Is he right?
Here is a taste of Will’s scathing column:
Hence the youthful millions who are sour, humorless and disappointed — with America, and everything else less perfect than they. They are fluent in the thin-gruel cant (diversity, inclusion, equity, anti-racism, antipatriarchy, antiheteronormativity, etc.) of ostensibly political but actually just emotionally satisfying performative demands.
Abundant data confirm that they have read remarkably little. As Bauerlein says, unacquainted with literature, they are content with cliches. Ignorant of history, and hence of political possibilities, they cultivate bitter victimhood. “If there is no past that deserves their attention, if they are given only yesteryears fraught with shame, heroes with clay feet and clay hearts, too, the present becomes a barren habitat,” he writes.
In a flattened world drained of greatness, today’s steep decline of humanities majors among undergraduates is a lagging indicator of lack of interest in humanity’s lessons learned on the path to the present. Given this nation’s unhappy present, it is remarkable to remember that the arrival of screen-soaked lives was cheerily announced as the next stage of the “information age.” LOL.

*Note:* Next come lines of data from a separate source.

Relaxed structures: Sr3CaZn2

Films of Sr3CaZn2 with (110) faces were cut to different thicknesses. Each has the bulk's composition, and bare surfaces. The in-plane lattice was held at the bulk's, and all atoms relaxed.

Sr3CaZn2 (P4mm), relaxed in PBEsol:
{"group": "P4mm", "cell": {"a": 3.83, "c": 13.771}, "sites": [["Ca", "1b", 0.5, 0.5, 0.7779], ["Sr", "1a", 0, 0, 0.0023], ["Sr", "1a", 0, 0, 0.274], ["Sr", "1b", 0.5, 0.5, 0.5183], ["Zn", "1a", 0, 0, 0.659], ["Zn", "1b", 0.5, 0.5, 0.1387]]}

The (110) surface of Sr3CaZn2 (P4mm), 5.4 Å film, relaxed in r2SCAN:
12
Lattice="14.094 0 0 0 5.5009 0 0 0 15.7152" pbc="T T F"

Read the entire column here.
A millennial responds:
George F. Will’s tone-deaf whining about kids these days in his July 10 op-ed, “Those aggressively illiberal millennials,” was about what you’d expect from its title. It was remarkable, mostly, for claiming that “abundant data confirm” its sweeping generalizations about all Americans younger than 30 while providing precisely none of that data.
I, as a younger millennial, learned more tools, and more useful tools, for media analysis by reading, watching and participating in discussions online than I ever did in my English classes. Mr. Will might wish it were otherwise, but Aristotle’s analysis of highly formalized live theater productions created on specified themes for contests simply has nothing much to add to discussions of the long-term episodic storytelling and serialized epics that form the core of the modern media landscape.
Read the rest here.
May the Good Lord spare me from the frequent one way trip into Angry Old Grouchland where everyone younger is no damn good, society is collapsing before my eyes, ignorance abounds, and I take vocal pride in being a member of the last good generation. Apres Will, le Deluge.
I could probably go on an equally long rant about the multitude of problems that the american boomers have and have bequeathed to us younger types… genX, genZ, millenials… I think in the end the scales of who has the best virtues and the worst probably breaks about even.